DHS Secretary Kristi Noem announced this week that officials have identified what she described as a “prolific” leaker embedded within the civil service who allegedly fed sensitive information about immigration raids to a New York Times reporter. According to Noem, the leaks endangered federal agents already facing a dramatic surge in threats while carrying out immigration enforcement operations.

For months, Immigration and Customs Enforcement (ICE), Border Patrol, and Homeland Security Investigations agents have battled not only criminal networks but also a steady stream of operational leaks. Details about planned raids — locations, timing, and targets — have repeatedly surfaced in the media, undermining missions and, DHS argues, giving dangerous suspects time to prepare or flee.

Even worse, officials say the leaks have allowed activist groups to mobilize protests that can quickly turn volatile. In several recent incidents, agents encountered hostile crowds after operational details circulated online ahead of enforcement actions. DHS maintains that these disclosures have contributed to an environment where violence against officers is becoming more likely.

Noem did not mince words in a public statement posted to X.

“We just caught another prolific leaker putting our DHS law enforcement at risk as they already face an 8,000% increase in death threats against them,” she wrote, directly calling out a journalist she says was connected to the pipeline of leaked information.

The secretary confirmed the case is being referred to the Department of Justice for criminal prosecution.
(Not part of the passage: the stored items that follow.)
Neural-network predictions for materials that may not exist (not simulated directly):

compound; space group; method; bandwidth of hyperbolic dispersion [eV]
Sr2Ir9Si; P4/mmm; ML-DFT-r2SCAN; 0.000
monoclinic Zn5Ni4Si2; C2/m; ML-DFT-r2SCAN; 0.000
monoclinic Sn5As4B; P2/m; ML-DFT-r2SCAN; 0.006
monoclinic Li2AlZn2Ni2; Pc; ML-DFT-r2SCAN; 0.000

Crystal & Symmetry & Theory & Result \\
\hline
Sc2Ta4C3P3 & C2/c & ML-r2SCAN & Debye temperature θD 533 K \\
Ag7MoSn2YZn5 & #194 & ML-r2SCAN & resistivity scaling figure of merit ρλ for the best axis 17.6 ×10⁻¹⁶ Ω m² \\
Ba2Ag4Mo3Sb & P-4m2 & ML-r2SCAN & E-modulus 64 GPa \\
As2Ba2Sr2Te & #139 & ML-r2SCAN and r2SCAN+rVV10 & high-frequency polarizability α∞ 43.0 Å³ per formula unit \\
LaMnO6SrV & #7 & ML-r2SCAN+U & maximum on-site magnetic moment 4.1 μB \\
Ge3InTb4 & #47 & ML-r2SCAN & Q_LSP (−ε′/ε″) at 633 nm 0.02 \\
FeNi3Ga & P-1 & ML-r2SCAN & cohesion energy 4.48 eV per atom \\
C15H14PBrO & #4 & ML-r2SCAN+rVV10 shifted to the HSE06 gap & predicted absorption onset energy minus bandgap 0.046 eV \\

While she declined to release the employee’s identity, her message to the bureaucracy was unmistakable: tenure and job title will not shield anyone from consequences.

“We are agnostic about your standing, tenure, political appointment, or status as a career civil servant,” Noem said. “We will track down leakers and prosecute them to the fullest extent of the law.”

The announcement follows earlier revelations shortly after President Trump returned to office, when DHS uncovered two additional internal sources accused of tipping off targets about enforcement operations. At the time, Noem vowed aggressive accountability, arguing that internal sabotage is not whistleblowing — it is obstruction that puts lives in danger.

“We have identified two leakers… putting law enforcement lives in jeopardy,” she said then. “We plan to prosecute these individuals and hold them accountable.”

The broader fight underscores a growing tension inside Washington: an entrenched bureaucracy resistant to immigration enforcement versus an administration elected on a promise to restore border security. Conservatives have long warned that selective leaking to sympathetic media outlets amounts to political warfare conducted from inside the government itself.

For agents on the ground, the stakes are not abstract. DHS officials say the wave of threats and operational compromises has created one of the most dangerous working climates in the agency’s history.

The Trump administration’s response signals a shift from frustration to crackdown. By elevating leak cases to criminal matters and publicly naming the problem, DHS leadership is attempting to reassert control over a department conservatives argue has been undermined from within.

Whether the prosecutions deter future leaks remains to be seen. But the message from DHS is clear: sabotaging federal law enforcement will no longer be treated as an internal HR issue — it will be treated as a crime.